Let $G$ be a compex Lie group with semisimple Lie algebra $\mathfrak{g}$, the connected subgroup $B$ of $G$ with Lie algebra $\mathfrak{b} := \mathfrak{b} \oplus \bigoplus_{\alpha \in R^{+}} \mathfrak{g}_{\alpha} $, ( here $R^{+}$ is the set of positive roots) is called a Borel subgroup.
In Fulton-Harris' Representation Theory on page 383 there is a
Claim 23.45. B is a closed subgroup of G, and the quotient G/B is compact.
PROOF. Consider the adjoint representation of $G$ on $\mathfrak{g}$. The action of the Borel subalgebra $b$ (? I think that the authors meant here the action by $B$) obviously preserves the subspace $\mathfrak{b} \subset \mathfrak{g}$, and, in fact, $\mathfrak{b}$ is just the inverse image of the subalgebra of $\mathfrak{gl} (\mathfrak{g})$ preserving this subspace: if $X = \sum X_{\alpha}$ is any element of $\mathfrak{g}$ with $ X_{\alpha} \subset \mathfrak{g}_{\alpha} $ for some $\alpha \in R^{-} $ , we could find an element $H$ of $\mathfrak{b} \subset \mathfrak{g}$ with $ ad(X)(H) \not \in \mathfrak{g}$ - any $H$ not in the annihilator of $\alpha \in \mathfrak{h}^* $ would do. $ B $ is thus (the connected component of the identity in) the inverse image in $ G $ of the subgroup of $GL(\mathfrak{g}) $ carrying b into itself. It follows that $ B$ is closed; and the quotient $G/B$ is contained in a Grassmannian and hence compact.
Moreover an example: in the case of the classical groups, it is easy (?) to describe the Borel subgroups and the corresponding quotients.

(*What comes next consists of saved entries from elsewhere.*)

B 1.376 -3.66 5.828
B -2.855 -1.301 5.849
B -2.86 -9.849 5.863
B -2.961 -6.459 5.859
B -2.96 -4.692 5.857
B -5.86 -9.708 6.665
B -1.378 -9.691 6.694
B -10.126 -7.057 6.691
B -1.448 -6.993 6.696
B -5.878 -6.907 6.698
B -5.877 -4.246 6.696
B -1.448 -4.16 6.697
B -5.863 -1.444 6.663
B -4.995 -8.298 7.22
B -9.375 -5.578 7.208
B -0.563 -5.577 7.211
B -4.994 -2.855 7.217
B -6.79 -8.346 7.331
B -11.203 -5.574 7.258
B -2.368 -5.577 7.333
B -6.791 -2.807 7.328
C 3.127 -5.577 7.413
C -1.311 -8.349 7.535
C -1.309 -2.803 7.535
C -5.764 -5.577 7.551
B 1.744 -5.577 7.877
B -2.67 -8.343 7.992
B -7.107 -5.579 8.027
B -2.668 -2.812 7.991
C -4.024 -8.359 8.473
C -8.453 -5.58 8.51
C 0.432 -5.577 8.488
C -4.022 -2.794 8.471
B -4.839 -11.172 8.82
C -7.499 -8.378 8.828
C -11.873 -5.576 8.78
B -4.859 -5.577 8.839
C -3.122 -5.576 8.806
C -7.502 -2.776 8.825

A periodic cell (B96C24Mo, charge +2), relaxed in r2SCAN with forces of up to 0.27 eV/Å left:
121
Lattice="-4.8622 0 8.8409 -8.7521 -5.594 -0.0004 8.7521 -5.594 0.0004" pbc="T T T"
B 4.356 -2.799 0.006
B 0.885 -9.73 0.522
B 0.886 -7.052 0.52
B -3.516 -6.959 0.528
B 5.342 -6.944 0.488
B -3.404 -4.242 0.485
B 0.892 -4.206 0.541
B 5.24 -4.23 0.529
Mo -1.289 -2.801 0.525
B 0.895 -1.387 0.541
B -2.006 -9.286 1.349
B -2.006 -7.5 1.346
B 2.39 -6.508 1.336
B -6.362 -4.682 1.336
B -0.556 -10.225 1.423
B -4.951 -7.484 1.436
B 3.805 -7.5 1.431
B -0.556 -6.556 1.425
B -6.356 -6.488 1.356
B 2.396 -4.703 1.353
B -4.949 -3.687 1.433
B 3.802 -3.704 1.439
B -0.499 -4.808 1.501
B -0.499 -0.783 1.502
B -2.051 -4.164 1.673
B -2.047 -1.431 1.668
B 0.958 -9.749 2.272
B -7.775 -6.993 2.303
B -3.443 -6.983 2.279
B 0.957 -7.033 2.27
B 5.241 -6.907 2.334
B -3.514 -4.279 2.335
B 0.976 -4.193 2.304
B 5.311 -4.206 2.279
B -2.565 -8.391 2.796
B -6.91 -5.573 2.793
B 1.843 -5.613 2.791
B -2.47 -2.794 2.76
B -4.367 -8.392 2.909
B -8.687 -5.562 2.945
B 0.065 -5.625 2.944
B -4.375 -2.795 2.88
C 1.07 -8.391 3.082
C 1.059 -2.797 3.095
C -3.34 -5.656 3.151
C 5.408 -5.53 3.155
B -0.274 -8.391 3.577
B -4.668 -5.646 3.618
B 4.079 -5.546 3.617
B -0.254 -2.797 3.662
C -1.614 -8.391 4.08
C -6.006 -5.604 4.087
C 2.742 -5.586 4.088
C -1.611 -2.798 4.107
B -2.44 -11.18 4.431
C -5.093 -8.391 4.399
B 1.952 -8.393 4.373
C -9.462 -5.587 4.402
B -2.438 -5.604 4.431
C -0.706 -5.6 4.404
C -5.077 -2.796 4.366
B 1.931 -2.798 4.425
B -1.574 -9.746 4.946
B -1.572 -7.037 4.944
B 2.823 -6.95 4.904
B -5.927 -4.24 4.902
B -5.963 -6.956 4.952
B -1.577 -4.162 4.955
B 2.79 -4.234 4.952
B -1.574 -1.433 4.955
B -4.434 -3.712 5.742
B -4.434 -1.887 5.74
B -4.446 -9.295 5.769
B -4.446 -7.494 5.765
B 1.369 -7.454 5.763
B -8.82 -6.497 5.772
B -0.067 -6.494 5.752
B -8.819 -4.697 5.752
B -0.067 -4.695 5.769
B -7.382 -3.736 5.762
B -3.018 -10.28 5.856
B -7.403 -7.483 5.856
B -3.018 -6.503 5.856
B -3.014 -4.693 5.855
B 1.349 -3.705 5.859
B -3.014 -0.902 5.857
B 2.872 -6.947 6.641
B -5.878 -4.243 6.64
B -1.505 -9.766 6.685
B -5.886 -6.97 6.694
B -1.503 -7.017 6.684
B -1.508 -4.174 6.703
B 2.866 -4.22 6.695
B -1.509 -1.421 6.702
B -6.899 -2.798 7.135
B -5.027 -8.392 7.215
B -9.376 -5.589 7.211
B -0.624 -5.599 7.211
B -5.007 -2.797 7.153
B -6.813 -8.392 7.328
B -11.166 -5.588 7.319
B -2.416 -5.601 7.318
C -1.472 -8.392 7.484
C -5.74 -5.585 7.518
C 3.011 -5.606 7.518
C -1.404 -2.798 7.537
B -2.806 -8.388 7.942
B -7.093 -5.648 7.966
B 1.657 -5.545 7.968
B -2.747 -2.797 8.022
C -7.844 -2.8 8.418
C -4.099 -8.391 8.509
C -8.421 -5.612 8.493
C 0.328 -5.576 8.494
C -4.097 -2.796 8.519
B -4.852 -11.143 8.83
C -7.526 -8.391 8.815
B -0.581 -8.392 8.761
C -11.881 -5.57 8.808
B -4.853 -5.641 8.829
C -3.131 -5.617 8.807

A periodic cell (B252C63Mo, charge +2), relaxed in r2SCAN with forces of up to 0.20 eV/Å left:
316
Lattice="1.4589 0 13.2618 -10.6971 -8.391 -4.4211 10.6971 -8.391 4.4211" pbc="T T T"
B -8.287 -9.283 -3.065
B -8.289 -7.476 -3.081
B -5.365 -9.765 -2.151
B -5.366 -7.015 -2.155
B -4.492 -11.187 -1.635
B -8.827 -8.364 -1.622
B -4.498 -5.587 -1.644
B -6.285 -11.188 -1.517
B -6.294 -5.593 -1.527
C -5.226 -8.389 -1.331
B -2.22 -5.653 -0.88
B -2.208 -11.187 -0.85
B -6.559 -8.382 -0.836
C -3.548 -5.611 -0.352
C -2.981 -2.797 -0.429
C -3.547 -11.188 -0.346
C -7.897 -8.381 -0.332
C -2.638 -13.979 -0.022
B -4.368 -8.394 -0.003
C -2.637 -8.396 -0.023
B 0.911 -15.311 0.517
B 0.876 -12.617 0.523
B -3.501 -12.543 0.52
B -3.5 -9.832 0.52
B 0.876 -9.758 0.523
B -7.869 -9.748 0.519
B 0.911 -7.066 0.517
B -7.869 -7.022 0.525
B -3.499 -6.963 0.529
B -3.406 -4.243 0.486
B 0.903 -4.208 0.543
Mo -1.287 -2.8 0.519
B 0.903 -1.386 0.543
B -1.995 -13.074 1.344
B 2.384 -12.089 1.347
B -6.363 -10.289 1.335
B 2.383 -10.286 1.347
B -1.994 -9.301 1.344
B -6.363 -6.488 1.345
B 2.408 -6.508 1.34
B -0.536 -15.807 1.423
B -1.99 -14.867 1.35
B -0.572 -12.095 1.428
B -0.572 -10.281 1.428
B -4.944 -9.306 1.425
B -4.946 -7.489 1.432
B -1.991 -7.508 1.35
B -0.535 -6.57 1.423
B 2.41 -4.702 1.356
B -0.489 -4.816 1.504
B -0.49 -0.779 1.503
B -2.045 -4.167 1.676
B 0.98 -15.33 2.277
B -3.433 -12.553 2.27
B 0.942 -12.606 2.27
B 5.311 -12.564 2.25
B -7.795 -9.763 2.264
B -3.432 -9.822 2.27
B 0.941 -9.77 2.27
B 5.311 -9.811 2.251
B -7.801 -7.013 2.27
B -3.435 -6.992 2.279
B 0.981 -7.046 2.277
B 5.33 -6.969 2.266
B -3.515 -4.282 2.341
B 0.993 -4.199 2.307
B 5.332 -4.22 2.27
B 0.992 -1.395 2.307
B -2.555 -13.969 2.792
B 1.801 -11.188 2.792
B -2.555 -8.406 2.792
B 6.198 -8.398 2.777
B 1.87 -5.62 2.799
B -2.467 -2.796 2.76
B 0.012 -11.188 2.899
B -4.355 -8.407 2.9
B 4.402 -8.392 2.893
B 0.087 -5.636 2.945
C 1.08 -13.972 3.104
C -3.303 -11.188 3.1
C 5.326 -11.187 3.058
C -7.662 -8.392 3.089
C 1.08 -8.404 3.104
C 5.471 -5.595 3.09
C 1.074 -2.797 3.096
C -3.355 -5.664 3.159
B 3.994 -11.187 3.541
B -9.008 -8.365 3.542
B 8.477 -8.332 3.541
B -0.264 -13.96 3.584
B -4.645 -11.188 3.578
B -0.264 -8.415 3.584
B -4.687 -5.638 3.635
B 4.138 -5.602 3.585
B -0.239 -2.796 3.665
C -1.606 -13.975 4.08
C -5.986 -11.188 4.08
C 2.702 -11.188 4.111
C -1.606 -8.4 4.08
C 7.149 -8.373 4.069
C -6.029 -5.592 4.097
C 2.8 -5.604 4.089
C -1.598 -2.796 4.101
B 6.221 -11.187 4.339
B 1.947 -13.982 4.425
C 3.681 -13.978 4.392
B -2.435 -11.188 4.421
C -0.702 -11.188 4.396
B -6.808 -8.393 4.417
C -5.077 -8.398 4.395
B 1.947 -8.394 4.425
C 3.681 -8.396 4.392
B -2.431 -5.617 4.431
C -0.69 -5.616 4.398
B 6.328 -5.591 4.418
B 1.958 -2.797 4.42
C 3.687 -2.796 4.39
B -1.56 -12.62 4.947
B -5.937 -9.831 4.944
B -1.56 -9.756 4.947
B 7.29 -9.741 4.908
B -5.946 -6.958 4.948
B -1.556 -7.048 4.949
B 2.827 -6.962 4.947
B -1.56 -4.175 4.942
B 2.829 -4.236 4.94
B 2.804 -12.549 4.954
B 2.805 -9.827 4.954
B 7.198 -7.022 4.95
B -0.048 -15.87 5.764
B 4.322 -13.082 5.76
B -0.051 -12.088 5.767
B -0.051 -10.287 5.767
B -4.428 -9.297 5.765
B 4.322 -9.293 5.76
B -4.427 -7.496 5.761
B 4.333 -7.495 5.766
B -0.047 -6.504 5.763
B -3.003 -4.696 5.849
B -0.045 -4.702 5.757
B 5.753 -4.679 5.846
B 1.382 -3.709 5.846
B 4.335 -3.695 5.756
B 1.381 -1.884 5.846
B -0.044 -0.89 5.758
B 1.378 -14.894 5.853
B 1.367 -13.081 5.86
B -3.004 -12.096 5.855
B 5.74 -12.081 5.857
B -3.005 -10.281 5.855
B 5.74 -10.295 5.857
B -7.378 -9.297 5.851
B 1.368 -9.295 5.86
B -7.383 -7.484 5.852
B 1.377 -7.482 5.852
B -2.999 -6.515 5.86
B 5.752 -6.496 5.853
B 8.651 -9.82 6.094
B -1.487 -12.608 6.695
B 2.885 -12.559 6.697
B -5.872 -9.814 6.696
B -1.488 -9.767 6.695
B 2.885 -9.815 6.697
B -5.861 -6.97 6.689
B -1.482 -7.024 6.697
B 2.895 -6.971 6.691
B 7.263 -6.992 6.701
B -1.486 -4.179 6.679
B 2.902 -4.221 6.685
B 7.183 -9.702 6.762
B 3.757 -13.98 7.211
B -0.613 -11.188 7.213
B -4.986 -8.394 7.209
B 3.757 -8.395 7.211
B -0.608 -5.601 7.201
B 3.776 -2.796 7.203
B 1.965 -13.986 7.324
B -2.41 -11.188 7.322
B 6.306 -11.188 7.312
B -6.779 -8.387 7.317
B 1.965 -8.391 7.325
B -2.403 -5.599 7.321
B 6.341 -5.578 7.322
B 1.988 -2.797 7.305
B 10.783 -8.35 7.366
C -1.354 -13.981 7.522
C -5.772 -11.188 7.536
C 3.012 -11.187 7.523
C -1.354 -8.394 7.521
C -5.724 -5.597 7.508
C 3.035 -5.592 7.51
C -1.355 -2.797 7.482
C 7.342 -8.321 7.58
B 1.668 -11.188 7.997
B -2.698 -8.399 7.992
B 1.689 -5.619 7.963
B 6.01 -8.349 8.054
C 0.332 -11.188 8.505
C -4.038 -8.395 8.497
C 4.669 -8.392 8.518
C 0.353 -5.612 8.475
B -0.485 -13.982 8.84
C 1.248 -13.983 8.817
B -4.867 -11.188 8.842
C -3.132 -11.188 8.81
B 3.879 -11.188 8.844
C 5.614 -11.187 8.815
C -7.493 -8.369 8.81
B -0.485 -8.393 8.839
C 1.248 -8.391 8.817
C 10.007 -8.368 8.82
B -4.86 -5.6 8.829
C -3.131 -5.598 8.804
B 3.889 -5.592 8.838
C 5.62 -5.587 8.816
B -0.465 -2.797 8.774
C 1.261 -2.797 8.78
B 8.266 -8.368 8.852
B -3.994 -4.159 9.346
B 0.41 -4.245 9.304
B 0.41 -1.35 9.304
B 0.39 -15.417 9.36
B -3.985 -12.623 9.361
B 4.75 -12.623 9.37
B 0.386 -12.547 9.365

For $G = SL_{n+1} \mathbb{C}$ , then $B $ is the group of all upper-triangular matrices in $G$, i.e., those automorphisms preserving the standard flag. It follows that $G/B$ is the usual (complete) flag manifold, i.e., the variety of all flags.
Questions:
I not understand the part in the proof where the authors conclude in the above that the quotient $G/B$ should be contained in a Grassmannian. I found several different longer proofs in the web on this issue but here seemingly the authors deduce it directly from previous arguments & assumptions, otherwise I not see any reason why at that point the authors not going into detail how this embedding of $G/B$ in certain Grassmanian manifold should be done.

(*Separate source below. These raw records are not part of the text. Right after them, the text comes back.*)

N 8.378 10.099 15.243
N 8.379 1.836 16.838
N 0.627 3.681 16.838
N 5.819 3.696 16.839
Ga 7.77 3.69 16.842
Ga -0.011 7.345 16.841
N 3.226 7.322 16.846
Ga 5.181 7.344 16.845
N 8.408 7.346 16.835
N 0.628 9.193 16.834
N 5.819 9.185 16.848
Ga -0.047 1.858 16.869
N 3.253 1.889 16.936
Ga 5.223 1.864 16.88
Ga 2.578 3.728 16.874
Ga 2.578 9.135 16.873
Ga 7.77 9.179 16.851
N 0.628 0.923 18.431
N 5.82 0.916 18.446
Ga 7.771 0.913 18.449
N -1.959 4.595 18.433
Ga -0.01 4.602 18.445
Ga 5.182 4.604 18.447
N 0.632 6.437 18.432
N 5.82 6.437 18.435
Ga 7.772 6.434 18.439
N -1.959 10.107 18.431
Ga -0.009 10.108 18.44
N 3.22 10.109 18.428
Ga 5.178 10.108 18.441
Ga 2.578 0.916 18.502
N 3.228 4.607 18.455
Ga 2.583 6.435 18.456
N -1.958 1.839 20.025
Ga -0.008 1.842 20.04
Ga 5.182 1.841 20.044
N 0.635 3.677 20.024
Ga 2.587 3.679 20.045
N 5.819 3.676 20.025
Ga 7.772 3.677 20.032
N -1.958 7.354 20.023
Ga -0.006 7.355 20.031
N 3.229 7.358 20.029
Ga 5.182 7.355 20.033
N 0.636 9.193 20.022
Ga 2.587 9.19 20.041
N 5.818 9.193 20.024
Ga 7.772 9.19 20.032
N 3.229 1.841 20.054
N 0.636 0.919 21.617
Ga 2.588 0.918 21.643
N 5.823 0.919 21.621
Ga 7.775 0.919 21.625
N -1.955 4.596 21.614
Ga -0.003 4.598 21.623
N 3.23 4.599 21.621
Ga 5.183 4.598 21.624
N 0.637 6.435 21.613
Ga 2.59 6.435 21.626
N 5.822 6.435 21.615
Ga 7.774 6.434 21.62
N -1.956 10.11 21.614
Ga -0.004 10.11 21.622
N 3.23 10.112 21.618
Ga 5.183 10.111 21.624
N -1.953 1.84 23.206
Ga -0.002 1.841 23.213
N 3.232 1.842 23.216
Ga 5.185 1.84 23.216
N 0.639 3.677 23.205
Ga 2.591 3.678 23.216
N 5.824 3.677 23.206
Ga 7.776 3.677 23.211
N -1.953 7.353 23.204
Ga -0.001 7.354 23.21
N 3.232 7.354 23.208
Ga 5.184 7.354 23.211
N 0.639 9.191 23.204
Ga 2.591 9.19 23.214
N 5.823 9.191 23.206
Ga 7.776 9.19 23.21

A guest at one site (Ga119N120Zr, charge +1), relaxed in r2SCAN:
240
Lattice="10.3685 0 0 0 11.0286 0 -2.5921 0 24.0629" pbc="T T T"
Ga 0 0.919 0.74
N 3.231 0.92 0.734
Ga 5.184 0.919 0.743
N 8.416 0.919 0.736
N 0.639 4.597 0.736
Ga 2.591 4.598 0.742
N 5.825 4.599 0.745
Ga 7.777 4.598 0.745
Ga 0 6.435 0.74
N 3.231 6.434 0.734
Ga 5.184 6.436 0.745
N 8.416 6.435 0.736
N 0.639 10.111 0.734
Ga 2.591 10.111 0.739
N 5.824 10.112 0.737
Ga 7.777 10.111 0.741
N 0.64 1.84 2.325
Ga 2.593 1.84 2.328
N 5.825 1.84 2.327
Ga 7.777 1.84 2.329
Ga 0.001 3.676 2.329
N 3.232 3.677 2.325
Ga 5.185 3.677 2.335
N 8.417 3.677 2.328
N 0.64 7.354 2.325
Ga 2.593 7.355 2.328
N 5.825 7.356 2.328
Ga 7.778 7.355 2.33
Ga 0.001 9.191 2.328
N 3.233 9.192 2.325
Ga 5.185 9.192 2.33
N 8.417 9.192 2.326
Ga 0.001 0.919 3.916
N 3.233 0.921 3.915
Ga 5.186 0.919 3.918
N 8.417 0.921 3.916
N 0.641 4.597 3.915
Ga 2.593 4.599 3.915
N 5.826 4.597 3.918
Ga 7.778 4.599 3.918
Ga 0.001 6.434 3.916
N 3.233 6.436 3.914
Ga 5.186 6.434 3.918
N 8.417 6.436 3.916
N 0.641 10.111 3.915
Ga 2.593 10.113 3.915
N 5.825 10.111 3.917
Ga 7.778 10.113 3.917
N 0.641 1.838 5.507
Ga 2.594 1.843 5.504
N 5.825 1.838 5.507
Ga 7.778 1.843 5.506
Ga 0.001 3.675 5.504
N 3.233 3.68 5.504
Ga 5.186 3.675 5.506
N 8.418 3.68 5.507
N 0.641 7.352 5.506
Ga 2.594 7.359 5.503
N 5.825 7.353 5.508
Ga 7.778 7.358 5.506
Ga 0.001 9.189 5.505
N 3.233 9.195 5.506
Ga 5.186 9.189 5.506
N 8.417 9.195 5.507
Ga -0.002 0.909 7.088
N 3.232 0.928 7.095
Ga 5.183 0.909 7.088
N 8.417 0.928 7.097
N 0.64 4.59 7.095
Ga 2.59 4.61 7.082
N 5.825 4.591 7.095
Ga 7.775 4.61 7.088
Ga -0.002 6.424 7.087
N 3.232 6.444 7.094
Ga 5.183 6.424 7.088
N 8.417 6.443 7.097
N 0.64 10.104 7.096
Ga 2.59 10.124 7.086
N 5.825 10.104 7.097
Ga 7.775 10.124 7.089
N 0.65 1.836 8.677
N 5.835 1.836 8.676
Ga 2.593 1.859 8.684
Ga 7.778 1.858 8.688
Ga 0 3.658 8.683
N 3.243 3.681 8.666
Ga 5.187 3.658 8.683
N 8.427 3.681 8.675
N 0.65 7.352 8.676
Ga 2.593 7.377 8.682
N 5.835 7.352 8.676
Ga 7.778 7.374 8.687
Ga 0.001 9.175 8.687
N 3.243 9.198 8.674
Ga 5.186 9.175 8.687
N 8.427 9.197 8.677
Ga 0.006 0.936 10.233
Ga 5.192 0.936 10.232
N 3.25 0.98 10.241
N 8.434 0.978 10.244
N 0.656 4.542 10.238
N 5.844 4.541 10.236
Ga 2.597 4.586 10.212
Ga 7.784 4.583 10.229
Ga 0.006 6.451 10.231
N 3.25 6.493 10.235
Ga 5.192 6.45 10.23
N 8.433 6.492 10.244
N 0.658 10.056 10.244
Ga 2.599 10.099 10.228
N 5.842 10.056 10.243
Ga 7.783 10.097 10.233
Ga 2.597 0.933 12.078
Ga 7.781 0.933 12.085
N 0.657 0.978 12.089
N 5.839 0.977 12.088
N 3.251 4.534 12.057
N 8.432 4.539 12.086
Ga 0.002 4.581 12.076
Ga 5.192 4.577 12.072
Ga 2.597 6.447 12.071
Ga 7.781 6.448 12.085
N 0.656 6.487 12.088
N 5.839 6.484 12.087
Ga 0.003 10.097 12.084
N 3.25 10.06 12.083
Ga 5.192 10.097 12.083
N 8.432 10.055 12.089
Ga -0.007 1.852 13.634
Ga 5.181 1.851 13.634
Ga 2.579 3.65 13.572
N 5.831 3.674 13.642
Ga 7.773 3.651 13.624
Ga -0.007 7.375 13.627
N 3.24 7.356 13.632
Ga 5.184 7.376 13.626
Ga 2.586 9.171 13.616
Ga 7.775 9.172 13.634
N 3.232 1.83 13.662
N 8.422 1.83 13.657
N 0.639 3.682 13.657
N 8.421 7.347 13.654
N 0.644 9.196 13.653
N 5.832 9.196 13.651
N 3.255 4.639 15.142
Ga 2.576 0.85 15.21
N 0.629 0.924 15.243
N 5.82 0.915 15.229
Ga 7.769 0.897 15.231
Ga -0.05 4.623 15.214
Ga 5.222 4.628 15.202
N 8.379 4.587 15.239
N 0.628 6.442 15.239
Ga 7.768 6.437 15.241
Ga 2.576 6.474 15.209
N 5.82 6.458 15.238
Ga -0.012 10.109 15.24
N 3.227 10.069 15.23
Ga 5.179 10.106 15.237
N 8.409 10.095 15.241
N 3.256 1.715 16.833
Ga -0.047 1.805 16.835
Ga 5.225 1.792 16.836
N 8.38 1.83 16.834
N 0.564 3.679 16.833
Zr 2.631 3.67 16.836
N 5.76 3.679 16.834
Ga 7.753 3.673 16.835
N 3.22 7.337 16.833
N 8.41 7.349 16.833
Ga -0.009 7.357 16.835
Ga 5.179 7.357 16.835
N 0.634 9.192 16.834
Ga 2.585 9.183 16.835
N 5.814 9.193 16.834
Ga 7.77 9.189 16.835
N 0.629 0.918 18.428
N 5.82 0.91 18.442
Ga 7.771 0.908 18.444
N 8.38 4.594 18.431
N 0.628 6.435 18.431
Ga 7.771 6.447 18.434
N 5.82 6.451 18.432
N -1.959 10.103 18.429
Ga -0.01 10.099 18.434
N 3.227 10.078 18.44
Ga 5.182 10.097 18.438
Ga 2.579 0.862 18.466
Ga -0.047 4.612 18.461
N 3.256 4.648 18.529
Ga 5.225 4.618 18.472
Ga 2.579 6.485 18.465
N -1.957 1.836 20.023
Ga -0.008 1.834 20.032
N 3.221 1.838 20.02
Ga 5.18 1.834 20.033
N 0.63 3.678 20.023
N 5.821 3.671 20.038
Ga 7.772 3.67 20.041
N -1.958 7.352 20.024
Ga -0.009 7.357 20.037
N 3.229 7.364 20.045
Ga 5.183 7.359 20.039
N 0.633 9.192 20.025
Ga 2.584 9.191 20.049
N 5.821 9.192 20.028
Ga 7.773 9.191 20.031
Ga 2.58 3.674 20.093
N 0.637 0.921 21.615
Ga 2.588 0.919 21.633
N 5.819 0.921 21.617
Ga 7.773 0.918 21.624
N -1.956 4.596 21.618
Ga -0.007 4.599 21.632
N 3.23 4.598 21.646
Ga 5.183 4.597 21.636
N 0.636 6.433 21.616
Ga 2.588 6.436 21.636
N 5.82 6.433 21.618
Ga 7.773 6.434 21.623
N -1.957 10.111 21.615
Ga -0.005 10.111 21.624
N 3.229 10.115 21.622
Ga 5.183 10.112 21.625
N -1.955 1.839 23.206
Ga -0.003 1.839 23.214
N 3.23 1.841 23.211
Ga 5.184 1.839 23.216
N 0.637 3.676 23.209
Ga 2.588 3.675 23.236
N 5.823 3.676 23.213
Ga 7.775 3.676 23.217
N -1.955 7.354 23.206
Ga -0.002 7.355 23.215
N 3.231 7.356 23.213
Ga 5.183 7.355 23.216
N 0.638 9.192 23.206
Ga 2.59 9.193 23.218
N 5.822 9.192 23.208
Ga 7.775 9.191 23.213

Secondly, I not see how to deduce for $G = SL_{n+1} \mathbb{C}$ , that the Borel group $B $ is the group of all upper-triangular matrices in $G$. Could somebody sketch which ideas are involved? Is here really only the (a bit tedious) writing out of the exponantiation of $\mathfrak{b}$ considered as restriction of exponentiation of $\mathfrak{g}$ to $G$ involved, or can it be seen more directly that $B$ consists of upper-triangular matrices in $G$?